A northeast Iowa lawmaker says it’s time to correct an embarrassing phrase that’s been in Iowa law since 1847. Representative Ray Zirkelbach wants to change the legal description of “The Great Seal of the State of Iowa.”
In the middle of the official state seal is a soldier, holding an American flag with a gun at his side. It’s the plow that’s behind the soldier in the picture that is the issue. The legal description of the seal mentions the soldier and that there is a “plow in his rear.”
Zirkelbach, a Democrat from Monticello who is chairman of the House Veterans Affairs Committee , wants that ridiculous phrase or “malapropism” to be corrected.
“I said the media will pick up on this right away and people will say, ‘Don’t they have better things to do in Des Moines?’ However. it’s kind of germane to my Veterans Affairs subject because the citizen-soldier is the National Guardsman and they shouldn’t be identified in that kind of manner,” Zirkelbach said during an interview with Radio Iowa. “So I agreed to submit it and change it and I’ve had people come up to me and say that they’ve waited 30 years for somebody to do that.”
Zirkelbach said one of his constituents, a man from Anamosa, brought the phrase to his attention. “I believe his mother was an English teacher and thought that the wording was wrong and that, if anything, the State of Iowa should have the correct wording in there for ‘The (Great) Seal of the State of Iowa,'” Zirkelbach said.
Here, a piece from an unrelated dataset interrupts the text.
BaCaSbH (P63mc) was studied in DD-RSH-CAM, where its computed bandgap equals 2.49 eV. HfNbSi2C4 (P3m1) was studied in LAK, where its reflectance R at λ = 589 nm equals 25.47 %, its index of refraction at 589 nm equals 2.660, its k (589 nm) equals 0.938, its index of refraction at 193 nm equals 2.817 and its k (193 nm) equals 1.782. Zr3Co3Zn2Hg (Amm2) was studied in PBEsol, where its mean density of states in a window of roughly ±0.4 eV centred on EF equals 0.877 states/eV per atom, its spin polarisation of the electronic states near the Fermi level equals -3.80 % and its maximum spin magnetic moment on a single atom equals 0.359 μB. Within LDA, Ti3WRu3Co (P4mm) is found to have a mean density of states in a window of roughly ±0.2 eV centred on EF of 0.734 states/eV per atom, a spin polarisation of the electronic states near the Fermi level of -7.67 % and a maximum spin magnetic moment on a single atom of 0.317 μB.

Zirkelbach admits “a few” of his colleagues have teased him about his proposal, but he’s undeterred. “We are the education state, so we need to be a model for our students. We need to make corrective changes,” Zirkelbach says. “So a teacher would always have their students correct their work if it was wrong, correct?”
And Zirkelbach has a teacher in his background who he believes would be proud of his effort. “I’m sure my great-grandmother who taught in a one-room schoolhouse who (died) about 20 years ago would be happy with me,” Zirkelbach said, then laughed.
Zirkelbach doesn’t expect his proposal to be on a fast-track at the statehouse, however, and admits it may never even emerge from a committee.